The Sandiganbayan has sentenced a former Philippine Aerospace Development Corp. (PADC) official to six to 10 years imprisonment over an unauthorized trip to Beijing in 2006.
In a 29-page decision dated Sept. 22, the court’s First Division found former acting vice president and department manager Antonio Suba guilty of one count of violating Section 3(e) of the Anti-Graft and Corrupt Practices Act.
The antigraft court also perpetually disqualified Suba from holding public office.
Prosecutors accused Suba and late president Roberto Navida of graft for receiving P241,478.68 in cash advances for their travel expenses to attend the 4th Biennial International Aircraft Conversion and Maintenance Conference in Beijing from Oct. 10 to 14, 2006.
This was despite the Department of Transportation and Communications’ denial of the request in a Sept. 19, 2006 letter, citing the suspension of foreign travels except for ministerial meetings or trainings not shouldered by the government.
Suba said he relied on Navida’s verbal assurance that they had travel authority and only learned about the denial of the request a day after returning from Beijing.
But, the court said this justification “could not remove the fact” that he traveled with Navida without authority from Transport Secretary Leandro Mendoza.
It said it was not even convinced that Suba was totally unaware, since he had several opportunities to verify if the travel authority was already issued: when he signed the cash advance request, when he received the checks and supporting documents and when they had to present their documents to the immigration officer.

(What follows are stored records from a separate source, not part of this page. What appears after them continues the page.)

O36 0.00280 -0.00052 -0.01202
K1 -0.00170 0.00125 0.00149
K2 0.00588 0.00880 0.01161
K3 0.00408 -0.00661 0.00006
K4 -0.00067 0.00175 0.00093
K5 0.00159 -0.00155 -0.00066
K6 -0.00621 0.00170 0.00069
K7 0.00223 0.00208 -0.00065
K8 0.00150 0.00412 -0.00914
Sb1 0.00303 0.00176 -0.00243
Sb2 0.02665 0.01135 -0.00023
Sb3 -0.00006 0.00176 0.00156
Sb4 0.06498 0.11517 0.00780
Sb5 -0.00224 -0.00324 -0.00007
Sb6 -0.00499 0.02919 -0.00095
Sb7 0.00171 -0.00379 0.00012
Sb8 -0.06104 0.05059 -0.02848
Sb9 -0.00650 0.00262 0.00166
Sb10 -0.29877 -0.47951 0.03813
Sb11 0.00437 0.00185 0.00317
Sb12 0.07965 -0.02537 0.01884
Au1 -0.00095 0.00022 -0.00226
Au2 -0.00693 -0.00033 0.02838
Tl1 -0.00493 -0.00047 -0.01379
Tl2 0.00339 -0.00511 -0.00128

Sb10 moved by -0.00746 -0.01301 -0.00001
O1 0.00607 -0.01117 -0.00155
O2 0.00174 0.01107 -0.00439
O3 0.02169 0.00535 0.00442
O4 0.00033 0.00146 -0.00024
O5 0.00029 -0.00102 0.00204
O6 0.00084 0.00085 0.00046
O7 0.00023 0.01019 0.00161
O8 0.00799 -0.00098 0.00186
O9 0.01572 0.01001 -0.00168
O10 -0.00177 -0.00040 -0.00078
O11 -0.00121 0.00164 0.00005
O12 0.00064 0.00107 0.00165
O13 0.00155 0.01594 -0.00005
O14 0.01106 0.00532 -0.00337
O15 -0.00519 0.00348 -0.00278
O16 0.00060 -0.00071 -0.00023
O17 -0.00056 -0.00020 -0.00193
O18 -0.00103 -0.00157 -0.00168
O19 0.00985 0.00606 0.00258
O20 -0.00600 0.02414 -0.00214
O21 -0.01356 0.00384 -0.00106
O22 0.00065 0.00044 -0.00219
O23 0.00067 0.00036 -0.00154
O24 0.00036 -0.00040 0.00044
O25 -0.01572 -0.03670 -0.01192
O26 -0.02055 -0.05883 -0.00705
O27 -0.07903 -0.05987 0.05502
O28 -0.00115 -0.00231 -0.00017
O29 -0.00056 0.00111 -0.00092
O30 -0.00098 0.00121 0.00096
O31 -0.08897 -0.09015 0.06965
O32 -0.00945 -0.10295 -0.06434
O33 -0.03172 -0.02718 0.00146
O34 0.00128 0.00132 0.00213
O35 0.00193 -0.00189 0.00199
O36 -0.00164 0.00149 0.00855
K1 0.00291 -0.00102 -0.00739
K2 -0.00631 -0.00767 -0.00565
K3 -0.00502 0.00562 0.00737
K4 -0.00055 -0.00215 0.00095
K5 -0.00227 0.00060 -0.00612
K6 0.00695 -0.00249 0.00683
K7 -0.00191 -0.00128 -0.00084
K8 -0.00111 -0.00277 0.00180
Sb1 -0.00090 -0.00364 -0.00331
Sb2 -0.02497 -0.01178 -0.00030
Sb3 0.00008 -0.00401 -0.00182
Sb4 -0.06241 -0.11431 -0.00724
Sb5 0.00135 0.00600 -0.00070
Sb6 0.00402 -0.02843 0.00185
Sb7 -0.00042 0.00074 0.00317
Sb8 0.06091 -0.04822 0.03024
Sb9 0.00424 -0.00212 -0.00431
Sb10 0.29455 0.47001 -0.03104
Sb11 -0.00345 -0.00051 -0.00430
Sb12 -0.07974 0.02808 -0.01451
Au1 -0.00022 0.00107 0.00319
Au2 0.00787 0.00062 -0.02828
Tl1 0.00475 0.00040 0.01889
Tl2 -0.00279 0.00727 -0.00333

Sb10 moved by 0.00338 -0.00012 0.01461
O1 -0.00108 -0.00274 0.01326
O2 0.00232 0.00539 0.01040
O3 -0.00530 -0.00117 0.00995
O4 0.00060 -0.00079 -0.00439
O5 -0.00068 -0.00095 -0.00675
O6 -0.00125 -0.00106 -0.00530
O7 0.00093 -0.00691 0.00692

Suba even admitted he wrote the word “businessman” in his travel slip so he could leave the country.
“It is highly improbable, given his stature, position and rank as vice president of PADC, that he would blindly follow accused Navida and misrepresent to be a businessman simply because he was instructed by Navida,” the decision read.
Suba also claimed there was no damage to the government because he reimbursed the full amount to PADC.
Yet, the court said a graft conviction could still be sustained because he was granted the “unwarranted favor or benefit” by traveling to Beijing and “profited in the form of the wealth of knowledge from the conference.”
On the other hand, the court no longer saw the need to impose a civil liability on Suba since he had returned the money.
The decision was penned by Associate Justice Geraldine Faith A. Econg with the concurrence of Associate Justices Efren N. dela Cruz and Edgardo M. Caldona.